**Source passage**
The Starkman family arrived in Canada sometime around 1900, and settled in the Ward area of downtown Toronto. Legends of Besha Starkman’s early life say that she worked as a seamstress in an Eaton’s sweatshop. The ambitious young woman found her job and her marriage to Harry Tobin, a Russian who drove for a bakery, frustrating. In 1912 the Tobins rented rooms in their house on Chestnut Street to Rocco Perri, a young immigrant from the Calabria region of Italy. Within a year, Bessie had abandoned her husband, children, and Jewish faith and gone to St Catharines to join Perri, then a labourer on the Welland Canal. By 1916 they were living in Hamilton, where Rocco worked at first as a salesman for a macaroni company; later they ran a small grocery store.

**Your assignment**
According to the passage about Besha Starkman, on which street was the Tobins' house where Rocco Perri rented rooms in 1912?

**Data segment**

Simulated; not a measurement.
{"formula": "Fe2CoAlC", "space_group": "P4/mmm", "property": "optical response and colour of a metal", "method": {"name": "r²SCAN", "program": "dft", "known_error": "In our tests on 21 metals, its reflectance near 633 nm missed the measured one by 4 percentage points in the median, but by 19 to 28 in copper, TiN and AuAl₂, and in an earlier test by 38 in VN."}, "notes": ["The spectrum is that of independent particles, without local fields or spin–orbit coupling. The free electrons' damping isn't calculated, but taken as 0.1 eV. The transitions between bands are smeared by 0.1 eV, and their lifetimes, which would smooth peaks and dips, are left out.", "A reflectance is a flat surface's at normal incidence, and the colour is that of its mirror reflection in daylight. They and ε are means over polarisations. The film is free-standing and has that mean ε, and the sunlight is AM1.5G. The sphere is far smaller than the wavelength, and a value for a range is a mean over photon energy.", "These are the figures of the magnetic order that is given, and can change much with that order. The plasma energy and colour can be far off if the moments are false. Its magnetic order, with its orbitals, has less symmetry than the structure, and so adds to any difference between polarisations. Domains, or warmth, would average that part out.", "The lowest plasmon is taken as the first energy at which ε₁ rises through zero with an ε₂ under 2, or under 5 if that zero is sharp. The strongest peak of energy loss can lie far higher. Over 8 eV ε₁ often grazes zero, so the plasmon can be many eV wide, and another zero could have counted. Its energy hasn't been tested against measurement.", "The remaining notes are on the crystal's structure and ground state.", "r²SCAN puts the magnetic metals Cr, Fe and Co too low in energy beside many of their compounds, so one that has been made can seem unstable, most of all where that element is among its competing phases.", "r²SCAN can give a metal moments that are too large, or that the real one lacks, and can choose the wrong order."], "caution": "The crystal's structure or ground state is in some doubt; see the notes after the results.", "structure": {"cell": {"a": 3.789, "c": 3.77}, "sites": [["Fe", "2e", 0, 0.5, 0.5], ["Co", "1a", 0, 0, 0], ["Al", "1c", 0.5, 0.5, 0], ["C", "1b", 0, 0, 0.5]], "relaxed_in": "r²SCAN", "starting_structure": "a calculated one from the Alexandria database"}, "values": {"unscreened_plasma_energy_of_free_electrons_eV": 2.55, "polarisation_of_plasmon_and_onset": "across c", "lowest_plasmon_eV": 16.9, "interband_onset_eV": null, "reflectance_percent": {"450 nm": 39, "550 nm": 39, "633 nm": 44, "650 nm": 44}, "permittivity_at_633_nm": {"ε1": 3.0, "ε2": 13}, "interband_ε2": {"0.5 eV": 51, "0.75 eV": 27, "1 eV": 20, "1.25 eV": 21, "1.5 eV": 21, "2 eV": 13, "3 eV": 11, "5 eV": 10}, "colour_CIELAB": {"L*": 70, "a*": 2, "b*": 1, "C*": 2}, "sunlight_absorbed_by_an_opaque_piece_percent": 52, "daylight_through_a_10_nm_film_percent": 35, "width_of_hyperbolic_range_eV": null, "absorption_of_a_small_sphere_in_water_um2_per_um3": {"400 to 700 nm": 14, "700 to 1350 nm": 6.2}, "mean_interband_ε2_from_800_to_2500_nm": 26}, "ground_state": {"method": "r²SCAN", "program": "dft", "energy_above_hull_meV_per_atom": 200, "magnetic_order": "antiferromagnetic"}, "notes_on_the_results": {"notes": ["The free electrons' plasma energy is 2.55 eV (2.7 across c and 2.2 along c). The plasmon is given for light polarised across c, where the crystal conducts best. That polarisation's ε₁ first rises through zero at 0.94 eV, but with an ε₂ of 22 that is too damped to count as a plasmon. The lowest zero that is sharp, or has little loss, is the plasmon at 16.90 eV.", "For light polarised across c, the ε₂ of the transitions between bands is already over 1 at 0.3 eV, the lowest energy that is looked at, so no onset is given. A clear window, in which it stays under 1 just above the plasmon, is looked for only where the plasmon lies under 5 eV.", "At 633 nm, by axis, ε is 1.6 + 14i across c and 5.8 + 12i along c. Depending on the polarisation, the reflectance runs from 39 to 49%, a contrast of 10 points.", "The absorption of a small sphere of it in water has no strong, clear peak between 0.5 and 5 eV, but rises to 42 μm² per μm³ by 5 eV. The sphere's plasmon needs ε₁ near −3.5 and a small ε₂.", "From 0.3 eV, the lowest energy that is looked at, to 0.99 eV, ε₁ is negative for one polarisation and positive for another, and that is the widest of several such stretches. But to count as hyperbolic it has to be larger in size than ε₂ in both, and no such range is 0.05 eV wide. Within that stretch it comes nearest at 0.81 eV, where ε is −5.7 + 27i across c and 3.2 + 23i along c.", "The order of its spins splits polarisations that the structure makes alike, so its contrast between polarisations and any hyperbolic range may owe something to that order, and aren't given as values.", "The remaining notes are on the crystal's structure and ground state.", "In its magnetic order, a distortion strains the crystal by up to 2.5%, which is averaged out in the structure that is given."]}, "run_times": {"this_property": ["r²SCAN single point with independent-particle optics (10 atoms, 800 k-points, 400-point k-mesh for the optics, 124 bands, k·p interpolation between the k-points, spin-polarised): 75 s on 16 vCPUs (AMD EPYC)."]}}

**Response box**
Chestnut Street